Backblaze Drive Stats for 2025(backblaze.com)
54 points byBrajeshwar3 hours ago |3 comments
binsquare10 minutes ago
Flash storage costs have gone way up.

I wonder if backblaze's business has seen any changes given that their assets are platter drives

metadat3 hours ago
Seagate continues the tradition of having the highest failure rates of any manufacturer, on average.

Why is that?

WarOnPrivacy2 hours ago
I have two particularly notorious Seagate periods:

    Seagate bought Conner when Conner had released several models w/ 
    leaky seals. Bad sectors started at the outer edge of the 
    platters and grew inward. We had a lot of these drives
    out there and Seagate refused to honor Conner's drive
    warranties. 

    The 7200.10 series had super high failure rates. I wound up 
    replacing every one in my care, within 2 years. The 7200.11
    drives weren't much better.
I think the last Seagate lines I truly trusted were the ST series of MFM and RLL drives.
lycan19172 hours ago
As explained at https://www.backblaze.com/blog/backblaze-drive-stats-for-q3-..., a large proportion of Backblaze's Seagate inventory are rather old drives for a datacenter (now 5-9 years in service), so a high failure rate is expected.
metadat1 hour ago
I have quantum fireball from 2000, so 26 years old, still going strong.

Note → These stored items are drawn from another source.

Simulation summary

Task: estimate the SCAN0 result for CdZnCu<sub>4</sub>Ge<sub>2</sub>Te<sub>8</sub> in C2 (remark: doubtful: it includes the strain energy of another functional's geometry).
Answer: energy of mixing from Cu2CdGeTe4 and Cu2ZnGeTe4 in the C2 structure 2.688 meV/atom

DFT results

Ag2SnAsP (space group P2/c) (2 + 2 superlattice) was studied in r2SCAN, where its mean distance from P to its 7 nearest neighbours equals 2.715 Å and its mean distance from As to its 7 nearest neighbours equals 2.792 Å.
Computed values

Calculations on one impact of a neutral 25 eV Ar atom on Si(100)-2×1 fully covered by Br-Si-Si-Br dimers (incident along the normal, aimed at a point 0.1 Å from the highest Si atom, on a line that passes 0.77 Å from Br 2.1 Å above the top and 0.10 Å from Si at the top, slab at 0 K, depths below the host's highest atom, negative above it) with r2SCAN molecular dynamics (remark: one trajectory, not a mean) yield a slab KE at t = 150.3 fs of 8.54 eV and a slab KE at t = 570.3 fs of 4.38 eV. Calculations on one impact of a neutral 15 eV He atom on bare W(100) (incident along the normal, on a line that passes 1.87 Å from W at the top and 0.60 Å from W 1.5 Å below the top, slab at 0 K, depths below the host's highest atom, negative above it) with r2SCAN molecular dynamics (remark: one trajectory, not a mean) yield a slab KE at t = 89.5 fs of 0.33 eV. With r2SCAN molecular dynamics, we obtain for one impact of a neutral 6.8 eV Xe atom on clean (111) surface of platinum (polar angle of incidence 30°, impact parameters of 1.91 Å and 0.58 Å with respect to two first-layer Pt atoms, surface temperature 0 K, depth counted downward from the top host atom) (remark: one trajectory, not a mean) a slab KE at t = 161.7 fs of 1.98 eV, a slab KE at t = 197.7 fs of 1.99 eV, a slab KE at t = 233.7 fs of 1.35 eV, a slab KE at t = 269.7 fs of 1.42 eV, a slab KE at t = 305.7 fs of 1.75 eV and a slab KE at t = 347.7 fs of 2.27 eV. With r2SCAN molecular dynamics, we obtain for one impact of a neutral 30 eV Ar atom on (0001) facet of a graphite crystal (incident along the normal, aimed at a point 0.1 Å from the highest C atom, on a line that passes 0.10 Å from C at the top and 1.36 Å from C at the top, slab at 0 K, depths below the host's highest atom, negative above it) (remark: one trajectory, not a mean) a slab KE at t = 1.1 fs of 0.00 eV, a slab KE at t = 6.5 fs of 0.00 eV, a slab KE at t = 12 fs of 0.05 eV, a slab KE at t = 17.9 fs of 1.29 eV, a slab KE at t = 22.5 fs of 5.13 eV and a slab KE at t = 29.4 fs of 11.56 eV. With r2SCAN molecular dynamics, we obtain for one impact of a neutral 75 eV Ar atom on bare m-HfO₂(1̄11) surface (incident along the normal, aimed at a point 0.1 Å from the highest Hf atom, on a line that passes 1.69 Å from O at the top and 0.10 Å from Hf 0.9 Å below the top, slab at 0 K, depths below the host's highest atom, negative above it) (remark: the pseudopotentials make the closest collision's repulsion too high; one trajectory, not a mean) a slab KE at t = 458.8 fs of 10.21 eV. With r2SCAN molecular dynamics, we obtain for one impact of a neutral 5 eV Cl atom on single layer of MoS₂ (incidence: normal, impact parameters: 1.44 Å and 1.89 Å (two first-layer S atoms), slab temperature: 0 K, depth origin: topmost host atom, positive downward) (remark: one trajectory, not a mean) a slab KE at t = 1.3 fs of 0.00 eV, a slab KE at t = 13 fs of 0.00 eV, a slab KE at t = 24.5 fs of 0.01 eV, a slab KE at t = 36.6 fs of 0.05 eV, a slab KE at t = 51 fs of 0.81 eV and a slab KE at t = 65.5 fs of 1.17 eV.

| Compound | Space group | System | Theory | Remark | ΔE_sub [eV] |
|---|---|---|---|---|---|
| ordered Ge0.7Si0.3 | Cm | point defect Ga_Si (site 2 of 3), site fraction 1/9 | LDA | doubtful: it includes the strain energy of another functional's geometry | 0.19 |
| NiTi2 | Fm-3m | point defect Ag_Ni, site fraction 1/8 | PET-OMat-S (machine-learned potential) | - | 1.68 |
| In2Ga3AlAs6 | P3m1 | point defect Mg_Al, site fraction 1/4 | MACE-MPA-0 (machine-learned potential) | - | 0.16 |
| In2Ga2P3As | R3m | point defect Si_P (next to 3 Ga and 1 In), site fraction 1/12 | LDA | doubtful: it includes the strain energy of another functional's geometry | 1.37 |
| SnSi5 | I-4m2 | point defect Sb_Sn, site fraction 1/5 | AM05 | doubtful: it includes the strain energy of another functional's geometry | 0.45 |
| AgCu3O2 | R-3m | point defect Hg_Ag, site fraction 1/4 | PBE | - | 0.14 |
| Cd8Zn3HgS2Se10 | P1 | As substituting for Se (site 4 of 10), 1 in 10 | r²SCAN | doubtful: it includes the strain energy of another functional's geometry | 1.93 |
| cubic trivanadium silicide | - | point defect Nb_V, site fraction 1/24 | r²SCAN+rVV10 | doubtful: it includes the strain energy of another functional's geometry | 0.39 |
| ScTaN2 | P63/mmc | point defect C_N, site fraction 1/16 | PBEsol | - | 2.29 |
| GeSi6 | Cm | point defect Sb_Ge (site 2 of 2), site fraction 1/6 | PBEsol | doubtful: it relaxed to a cell whose proportions differ from the given one's by over 8% | 1.06 |
| LaAgAl3 | I4mm | point defect Sn_Al (5-fold site), site fraction 1/27 | PBE | doubtful | 0.14 |
| HfTa2C3 | Immm | point defect Si_C (site 1 of 2), biaxially strained by -1.5% in the (001) plane ({110} in cubic notation), substituted fraction 1/15 | PBE | doubtful: it includes the strain energy of another functional's geometry | 4.68 |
In experiments on unstrained BN (cubic, F-43m), the band gap is 6.4 eV.
Task: estimate the GFN1-xTB (tight binding) result for BN (F-43m) (-0.5% (111) biaxial strain).
Answer: calculated E_gap 9.82 eV

Q: What does optB88-vdW give for PbZn4S4Te (R3m)?
A: The calculated E_gap is 0.00 eV.

Task: estimate the r²SCAN+D3(BJ) result for In4Se3S (R3m) (under an applied pressure of 1.5 GPa).
Answer: calculated E_gap 0.92 eV

Q: What does PBEsol give for the barium oxide BaO2 (C2/m) (lattice parameters set to SrO2 values)?
A: The calculated E_gap is 1.78 eV.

crystal, symmetry, functional, elastic constant (C11) [GPa], elastic constant (C12) [GPa], elastic constant (C13) [GPa], elastic constant (C33) [GPa], elastic constant (C44) [GPa]
V2Ba3Se3S4, "P6_3, hexagonal", r2SCAN+rVV10, 52.1, 27.5, 25.8, 62.5, 20.1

According to HISS+SOC, tetragonal Co3 Si5 W1 (space group I-4m2, #119) (ε_biax = +1.6% in the (001) plane, all other strains zero) has a near-Fermi-level density of states (DOS, window half-width ≈ 0.2 eV) of 0.204 states/eV per atom. At the DFT-HSE06 level, YNiPb (space group P63/mmc) shows a near-Fermi-level density of states (DOS, window half-width ≈ 0.2 eV) of 0.482 states/eV per atom, an arithmetic mean of the Voigt and Reuss shear moduli of 37.14 GPa, a polycrystalline Young's modulus (Hill) of 97.42 GPa, a c11 of 153.2 GPa, a c12 of 105.9 GPa and a c13 of 48.52 GPa. At the DFT-HSE06 level, tetragonal Ir1 Nb4 Ti5 (space group P4/mmm, #123) (in the Ti5Mo4Ir lattice) shows a calculated E_gap of 0.00 eV. At the r2SCAN+SOC level, tetragonal Cu1 In1 Sb1 (space group I4mm, #107) (in the AgInSb lattice) shows a near-Fermi-level density of states (DOS, window half-width ≈ 0.2 eV) of 0.446 states/eV per atom.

First-principles data

compound	space group	system	functional	remark	result	expt.
ThNa2Rb2O4	C2/m, #12	neutral point defect V_O (3-fold site), 27-atom host supercell, chemical potentials taken from the elemental phases	r2SCAN+D3(BJ)	-	defect formation energy 6.1 eV	-
TiPd2Zn3	P4mm	(110) surface, 9.0 Å film	LDA	doubtful	work function 4.4 eV	-
Nb3HfCa4N8	R-3m, #166	neutral point defect H_i, 32-atom host supercell, chemical potentials taken from the elemental phases	PBEsol	-	defect formation energy 1.1 eV	-
(11-20) Al2PtCa surface	R3m, #160	8.6 Å slab	r2SCAN	-	work function 3.9 eV	-
BaSrSnS4	P21/m	-	HSE12s	-	computed band gap 3.4 eV	-
TlCs2Sb	Imm2, #44	-	r2SCAN	-	computed widest gap near the Fermi level 0.294 eV; computed gap between filled and empty levels 0.294 eV	-
BaSrAl2	Cmcm	-	PBEsol	-	density of states within about 0.2 eV of the Fermi level 0.688 states/eV per atom	-
(10-10) InCu surface	P6/mmm, #191	10.7 Å slab	PBEsol	doubtful	density of states within about 0.2 eV of the Fermi level 0.425 states/eV per atom	-
Ni6PtMn5	Pmmm, #47	neutral point defect V_Ni (next to 6 Mn, 4 Ni and 2 Pt), supercell of 24 atoms	PBEsol	-	mean outward shift of the defect site's first shell of neighbours -0.030 Å; largest shift of a host atom 0.165 Å	-
AgLuFr2Br6	I4/mmm, #139	point defect I_Br, sublattice concentration 1/18	SCAN+rVV10	doubtful: it includes the strain energy of another functional's geometry	substitution energy 0.7 eV	-
KNa2YBrCl5	P1	-	HSE06	-	volume 30 Å³/atom	-
Ni9Hf2As	P4/mmm, #123	point defect Bi_As, sublattice concentration 1/4	SOGGA	doubtful: it includes the strain energy of another functional's geometry	substitution energy 1.5 eV	-
portlandite (CaH2O2)	-	-	r2SCAN	-	lattice constant a 3.584 Å; lattice constant c 4.837 Å	a = 3.592, c = 4.906 Å (portlandite)
Ag2Pd4La	I4/mmm, #139	-	r2SCAN+SOC	-	density of states within about 0.4 eV of the Fermi level 0.373 states/eV per atom	-
CoIr2Sc3	Cmmm, #65	-	PBEsol	-	net moment 0.1 μB/atom	-
(101) Zn5NbHf4 surface	P4/mmm, #123	13.0 Å slab	BEEF-vdW	-	computed band gap 0.0 eV	-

5 years doesn't seem that long for a drive that cost hundreds of dollars! Persistence is the point.

Just wondering why Seagate seems like the bottom of the barrel in the longevity department. Western Digital drives seem to fail a lot less frequently on average in this dataset and in my life experience.

To Seagate's credit, I do have 8x24TB drives that have been working fine for the past 4 years. Hopefully can last a few more until the compute hardware shortages pass.

gethly1 hour ago
"back in my day", seagate was "the shit". only much later, hitachi drives came to be popular and wd, sort of.